On the extension of the concept of Thin Shells to The Einstein-Cartan Theory

TL;DR

This paper extends the formalism of thin shells to Einstein-Cartan theory, incorporating torsion and curvature constraints, and derives surface stress-energy tensors and solutions including null shells of matter.

Contribution

It introduces a formalism for thin shells in Einstein-Cartan theory, accounting for torsion and curvature constraints, and constructs explicit solutions with null hypersurfaces.

Findings

Derived general expression for surface stress-energy tensor in Einstein-Cartan theory.

Established conditions under which thin shells can be described within this framework.

Constructed a null shell of matter as an application of the formalism.

Abstract

This paper develops a theory of thin shells within the context of the Einstein-Cartan theory by extending the known formalism of general relativity. In order to perform such an extension, we require the general non symmetric stress-energy tensor to be conserved leading, as Cartan pointed out himself, to a strong constraint relating curvature and torsion of spacetime.
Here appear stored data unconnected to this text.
Crystal & System & Method & Remark & Result \\
\hline
a free-standing (110) film of 10 cation layers cut from polar orthorhombic (Pca21) ZrO2 & polar axis c, bare & r2SCAN+rVV10 & this method missed its lab check & change from the bulk in the spacing between cation layers 1 and 2 (counted from the surface, mean of both faces) -17.1 %; change from the bulk in the spacing between cation layers 2 and 3 (counted from the surface, mean of both faces) 7.7 %; change from the bulk in the spacing between cation layers 3 and 4 (counted from the surface, mean of both faces) -4.8 %; change from the bulk in the spacing between cation layers 4 and 5 (counted from the surface, mean of both faces) 2.0 %; change from the bulk in the spacing between cation layers 5 and 6 (counted from the surface, mean of both faces) -2.0 % \\
a free-standing (001) film of 4 cation layers cut from tetragonal (P42/nmc) Hf0.5Zr0.5O2 & indexed on a 3.6 × 3.6 × 5.2 Å cell, Hf and Zr in alternate planes, with 2 × (O replaced by 2 F) on each face per 26 Å² cell & r2SCAN+rVV10 & not checked against measurements; the film left that phase as it relaxed, and what it became depends on the search & change from the bulk in the spacing between cation layers 1 and 2 (counted from the surface, mean of both faces) -1.1 %; change from the bulk in the spacing between cation layers 2 and 3 (counted from the surface, mean of both faces) -2.2 % \\
freestanding (-111)-oriented monoclinic HfO2 (P21/c) thin film with a thickness of 5 cation layers & 6 H2O adsorbed on each surface per 44 Å² cell & r2SCAN+rVV10 & not checked against measurements & change from the bulk in the spacing between cation layers 1 and 2 (counted from the surface, mean of both faces) -0.1 %; change from the bulk in the spacing between cation layers 2 and 3 (counted from the surface, mean of both faces) 0.1 % \\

Q: What does r2SCAN meta-GGA give for Ni3GeS4 in Amm2?
A: The density of electronic states g(E) within roughly 0.4 eV on either side of the Fermi level is 0.742 states/eV per atom and the E − E(I-42m ordering) is 27.64 meV atom⁻¹.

Calculated properties

Q: What does optB88-vdW//rev-vdW-DF2 give for CH4 adsorbed on Co/Si-terminated CoSi2(110) (remark: the same calculation in rev-vdW-DF2 missed its lab check on binding energies)?
A: The adsorption Gibbs free energy ΔG_ads(T, p) at T = 200 °C and p = 10 Pa, harmonic approximation is 0.61 eV, the adsorption Gibbs free energy ΔG_ads(T, p) at T = 300 °C and p = 10 Pa, harmonic approximation is 0.76 eV and the adsorption Gibbs free energy ΔG_ads(T, p) at T = 400 °C and p = 10 Pa, harmonic approximation is 0.91 eV.

Task: estimate the optB88-vdW//rev-vdW-DF2 result for TaCl3 adsorbed on the (110) facet of Al3Ta with Al as the terminating layer (remark: the same calculation in rev-vdW-DF2 missed its lab check on binding energies).
Answer: adsorption Gibbs free energy ΔG_ads(T, p) at T = 200 °C and p = 10 Pa, harmonic approximation -2.60 eV, adsorption Gibbs free energy ΔG_ads(T, p) at T = 300 °C and p = 10 Pa, harmonic approximation -2.34 eV and adsorption Gibbs free energy ΔG_ads(T, p) at T = 400 °C and p = 10 Pa, harmonic approximation -2.08 eV

Task: estimate the optB88-vdW//rev-vdW-DF2 result for Al(N(CH3)2)Br2 adsorbed on Al/Sc-terminated Al3Sc(111) (remark: the same calculation in rev-vdW-DF2 missed its lab check on binding energies).
Answer: adsorption Gibbs free energy ΔG_ads(T, p) at T = 200 °C and p = 10 Pa, harmonic approximation -0.70 eV, adsorption Gibbs free energy ΔG_ads(T, p) at T = 300 °C and p = 10 Pa, harmonic approximation -0.41 eV and adsorption Gibbs free energy ΔG_ads(T, p) at T = 400 °C and p = 10 Pa, harmonic approximation -0.12 eV

Q: What does r2SCAN+rVV10//rev-vdW-DF2 give for adsorbed BHCl2 on Mo(111) (remark: the same calculation in rev-vdW-DF2 missed its lab check on binding energies)?
A: The adsorption Gibbs free energy ΔG_ads(T, p) at T = 200 °C and p = 10 Pa, harmonic approximation is -1.54 eV, the adsorption Gibbs free energy ΔG_ads(T, p) at T = 300 °C and p = 10 Pa, harmonic approximation is -1.28 eV and the adsorption Gibbs free energy ΔG_ads(T, p) at T = 400 °C and p = 10 Pa, harmonic approximation is -1.03 eV.

Q: What does optB88-vdW//rev-vdW-DF2 give for H2O/ε-TaN(10-11) (N-terminated surface) (remark: the same calculation in rev-vdW-DF2 missed its lab check on binding energies)?
A: The adsorption Gibbs free energy ΔG_ads(T, p) at T = 200 °C and p = 10 Pa, harmonic approximation is -0.16 eV, the adsorption Gibbs free energy ΔG_ads(T, p) at T = 300 °C and p = 10 Pa, harmonic approximation is 0.07 eV and the adsorption Gibbs free energy ΔG_ads(T, p) at T = 400 °C and p = 10 Pa, harmonic approximation is 0.29 eV.

Q: What does RPBE//rev-vdW-DF2 give for the AlH2(CH2CHCH2) adsorbate on the Al/Co-terminated CoAl(110) facet (remark: the same calculation in rev-vdW-DF2 missed its lab check on binding energies; some starts fell apart, so it may be short-lived)?
A: The adsorption Gibbs free energy ΔG_ads(T, p) at T = 200 °C and p = 10 Pa, harmonic approximation is -1.54 eV, the adsorption Gibbs free energy ΔG_ads(T, p) at T = 300 °C and p = 10 Pa, harmonic approximation is -1.28 eV and the adsorption Gibbs free energy ΔG_ads(T, p) at T = 400 °C and p = 10 Pa, harmonic approximation is -1.04 eV.

Task: estimate the rev-vdW-DF2 result for SiCl3I(ads) on Si-terminated WSi2(112), tetragonal phase (remark: this method missed its lab check on binding energies).
Answer: adsorption Gibbs free energy ΔG_ads(T, p) at T = 200 °C and p = 10 Pa, harmonic approximation 0.76 eV, adsorption Gibbs free energy ΔG_ads(T, p) at T = 300 °C and p = 10 Pa, harmonic approximation 1.01 eV and adsorption Gibbs free energy ΔG_ads(T, p) at T = 400 °C and p = 10 Pa, harmonic approximation 1.26 eV

Task: estimate the rev-vdW-DF2 result for the IrCl(CO)3 adsorbate on the Al/Ir-terminated IrAl(110) facet (remark: this method missed its lab check on binding energies; some starts fell apart, so it may be short-lived).
Answer: adsorption Gibbs free energy ΔG_ads(T, p) at T = 200 °C and p = 10 Pa, harmonic approximation -1.58 eV, adsorption Gibbs free energy ΔG_ads(T, p) at T = 300 °C and p = 10 Pa, harmonic approximation -1.27 eV and adsorption Gibbs free energy ΔG_ads(T, p) at T = 400 °C and p = 10 Pa, harmonic approximation -0.97 eV

Q: What does rev-vdW-DF2 give for SiCl3I* on TiSi2(131) (C54 phase, Si/Ti termination, cell with a < b < c) (remark: this method missed its lab check on binding energies; an adsorbate has partly split; some starts fell apart, so it may be short-lived)?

When we restrict ourselves to the class of space-times satisfying this constraint, we are able to properly describe thin shells and derive the general expression of surface stress-energy tensor both in its four-dimensional and in its three-dimensional intrinsic form. We finally derive a general family of static solutions of the Einstein-Cartan theory exhibiting a natural family of null hypersurfaces and use it to apply our formalism to the construction of a null shell of matter.